Search code examples
stringhashstring-hashing

How to hash variable-length strings


I am very much a beginner in encryption/hashing. And I want to know how to hash a variable length string, maybe 10 or 100 letters to a fixed length code, e.g. 128-bit binary, regardless of the underlying programming language, while achieving relatively equal collisions among the bins.

Specifically, how to deal with inputs of different inputs, and make the hashcode evenly distributed?


Solution

  • There are many different ways to do this.

    For non-cryptographic applications, it's common to hash strings by iterating over the characters in sequence and applying some operation to mix in the bits of the new character with the accumulated hash bits. There are many variations on how exactly you'd carry this out. One common approach is shown here:

    unsigned int kSmallPrime = /* some small prime */;
    unsigned int kLargePrime = /* some large prime */;
    
    unsigned int result = 0;
    
    for (char ch: string) {
        result = (result * kSmallPrime + ch) % kLargePrime;
    }
    

    More complex combination steps are possible to get better distributions. These approaches generally don't require the string to have any specific length and work for any length of string. The number of bits you get back depends on what internal storage you use for mixing up the bits, though there's not necessarily a strong theoretical reason (other than empirical evidence) to believe that you have a good distribution.

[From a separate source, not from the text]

7.382], [-3.104, 1.806, 7.391], [-4.72, -0.926, 7.434], [-1.596, -0.9, 7.382], [-1.61, 4.515, 7.373], [-6.285, 1.838, 7.521], [-6.381, -5.395, 7.944], [-4.596, 2.778, 7.909], [-6.329, -0.081, 7.913], [-1.557, 2.717, 8.037], [-4.724, -2.765, 7.987], [-3.155, 0.015, 8.027], [-1.703, 4.583, 10.592], [-1.646, -1.15, 10.432], [-6.241, 1.878, 9.712], [-4.61, 2.739, 9.819], [-4.733, -2.939, 9.837], [-1.462, 2.784, 9.916], [-0.067, -0.053, 9.904], [-3.062, 0.011, 9.893], [-6.471, 0.039, 9.796], [-4.797, -0.961, 10.832], [-6.271, -3.703, 10.799], [-4.71, 4.51, 10.578], [-3.037, 1.872, 11.201], [-0.922, 7.082, 12.443], [-4.079, -2.34, 13.221], [-3.254, 5.356, 12.357], [0.221, 1.463, 13.361], [-4.842, 0.298, 13.486], [-2.14, -0.303, 14.182], [-0.772, 3.971, 14.019], [-4.912, 3.191, 14.263], [-1.038, 6.886, 15.236], [-2.592, 2.262, 15.469], [-4.251, -2.24, 15.6], [-4.791, 0.457, 16.306], [0.019, 1.375, 16.31], [-3.121, 5.095, 16.283], [-2.134, -0.436, 17.251], [-5.202, 3.249, 17.26], [-0.573, 4.111, 17.237], [-1.052, 6.86, 18.273], [-2.641, 2.307, 18.307], [-4.202, -2.241, 18.371], [-4.759, 0.503, 19.298], [-0.015, 1.365, 19.275], [-3.132, 5.062, 19.3], [-2.155, -0.396, 20.256], [-5.184, 3.244, 20.284], [-0.546, 4.09, 20.22]]}, "structure_relaxed_in_r2scan": {"lattice_angstrom": [[-1.573, 8.172, 0.0], [-6.291, -5.448, 0.0], [-0.489, 1.872, 37.384]], "species": ["Rh", "Rh", "Rh", "Y", "Y", "Y", "Rh", "Rh", "Rh", "Y", "Y", "Y", "Y", "N", "N", "N", "N", "N", "N", "N", "Ga", "Ga", "Ga", "Ga", "Ga", "Ga", "Ga", "N", "N", "N", "N", "N", "N", "N", "Al", "Al", "Al", "Al", "Al", "Al", "Al", "N", "N", "N", "N", "N", "N", "N", "Ga", "Ga", "Ga", "Ga", "Ga", "Ga", "Ga", "N", "N", "N", "N", "N", "N", "N", "Al", "Al", "Al", "Al", "Al", "Al", "Al", "N", "N", "N", "N", "N", "N", "N", "Ga", "Ga", "Ga", "Ga", "Ga", "Ga", "Ga", "N", "N", "N", "N", "N", "N", "N", "Al", "Al", "Al", "Al", "Al", "Al", "Al", "N", "N", "N", "N", "N", "N", "N", "Ga", "Ga", "Ga", "Ga", "Ga", "Ga", "Ga", "Al", "N", "N", "N", "N", "N", "N", "N", "Al", "Al", "Al", "Al", "Al", "Al", "Ga", "Ga", "Ga", "N", "N", "N", "N", "N", "N", "Y", "Ga", "Ga", "Y", "Y", "Ga", "Rh", "Rh", "Rh", "Y", "Y", "Y", "Rh", "Rh", "Rh", "Y", "Y", "Y", "Rh", "Rh", "Rh", "Y", "Y", "Y", "Rh", "Rh", "Rh", "Y", "Y", "Y"], "cartesian_positions_angstrom": [[-6.954, -0.457, -16.214], [-2.264, 0.489, -16.041], [-5.354, 4.085, -16.014], [-7.469, 2.18, -15.136], [-4.444, -1.387, -15.078], [-2.645, 3.308, -15.034], [-6.368, -3.46, -14.284], [-4.864, 1.406, -14.228], [-3.458, 6.093, -14.223], [-2.588, 0.569, -12.867], [-5.248, 3.861, -12.737], [-6.315, -1.966, -12.126], [-1.717, 6.384, -12.065], [-4.742, -2.749, -10.626], [-4.733, 2.809, -10.584], [-6.354, -0.052, -10.599], [-3.13, 0.048, -10.578], [-1.588, 8.086, -10.536], [-1.518, 2.71, -10.542], [-3.114, 5.481, -10.457], [-3.165, 1.876, -9.942], [-4.675, -0.875, -9.926], [-6.221, 1.817, -9.883], [-4.707, 4.592, -9.848], [-6.281, -3.739, -9.841], [-1.641, -0.871, -9.774], [-1.612, 4.491, -9.75], [-4.717, -0.904, -7.938], [-3.148, 1.832, -7.924], [-6.279, 1.806, -7.908], [-4.723, 4.558, -7.884], [-6.282, -3.648, -7.887], [-1.582, -0.894, -7.839], [-1.572, 4.532, -7.829], [-4.712, 2.732, -7.333], [-4.72, -2.714, -7.327], [-3.16, 0.024, -7.324], [-6.278, -0.001, -7.321], [-1.575, 2.703, -7.313], [-7.85, 2.713, -7.31], [-3.154, 5.455, -7.295], [-4.72, -2.716, -5.43], [-6.285, 0.001, -5.426], [-3.152, 0.007, -5.426], [-4.718, 2.729, -5.432], [0.008, -0.002, -5.418], [-1.571, 2.716, -5.419], [-3.146, 5.45, -5.408], [-6.287, -3.633, -4.76], [-1.569, 4.538, -4.763], [-4.717, -0.906, -4.757], [-6.284, 1.816, -4.76], [-1.575, -0.902, -4.762], [-3.149, 1.82, -4.759], [-4.722, 4.542, -4.761], [-6.291, -3.632, -2.798], [-1.573, 4.54, -2.798], [-4.718, -0.908, -2.798], [-6.291, 1.816, -2.798], [-1.573, -0.908, -2.798], [-3.145, 1.816, -2.798], [-4.718, 4.54, -2.798], [-4.718, -2.724, -2.226], [-6.291, 0.0, -2.226], [-3.145, 0.0, -2.226], [-4.718, 2.724, -2.226], [0.0, 0.0, -2.226], [-1.573, 2.724, -2.226], [-3.145, 5.448, -2.226], [-4.718, -2.724, -0.334], [-6.291, 0.0, -0.334], [-3.145, 0.0, -0.334], [-4.718, 2.724, -0.334], [0.0, 0.0, -0.334], [-1.573, 2.724, -0.334], [-3.145, 5.448, -0.334], [-6.291, -3.632, 0.334], [-1.573, 4.54, 0.334], [-4.718, -0.908, 0.334], [-6.291, 1.816, 0.334], [-1.573, -0.908, 0.334], [-3.145, 1.816, 0.334], [-4.718, 4.54, 0.334], [-6.291, -3.632, 2.3], [-1.573, 4.54, 2.3], [-4.718, -0.908, 2.3], [-6.291, 1.816, 2.3], [-1.573, -0.908, 2.3], [-3.145, 1.816, 2.3], [-4.718, 4.54, 2.3], [-4.718, -2.724, 2.872], [-6.291, 0.0, 2.872], [-3.145, 0.0, 2.872], [-4.718, 2.724, 2.872], [0.0, 0.0, 2.872], [-1.573, 2.724, 2.872], [-3.145, 5.448, 2.872], [-4.72, -2.723, 4.765], [-6.286, 0.003, 4.788], [-3.152, -0.003, 4.76], [-4.712, 2.718, 4.779], [0.014, -0.0, 4.77], [-1.567, 2.717, 4.754], [-3.141, 5.452, 4.753], [-6.291, -3.629, 5.437], [-1.582, 4.526, 5.414], [-4.708, -0.917,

    For cryptographic applications, string hash functions are often derived from block ciphers. Constructions like Merkle-Damgard let you start with a secure block cipher and produce a secure hash function. They work by padding the string up to some multiple of the block size using a secure padding scheme (one that ensures that different strings end up different after padding), breaking the string apart into blocks, and hashing them in a chain. The final output is then derived from the underlying block cipher, which naturally outputs a large number of bits, and the nice distribution comes from the strength of the underlying block cipher, which (in principle) should be indistinguishable from random.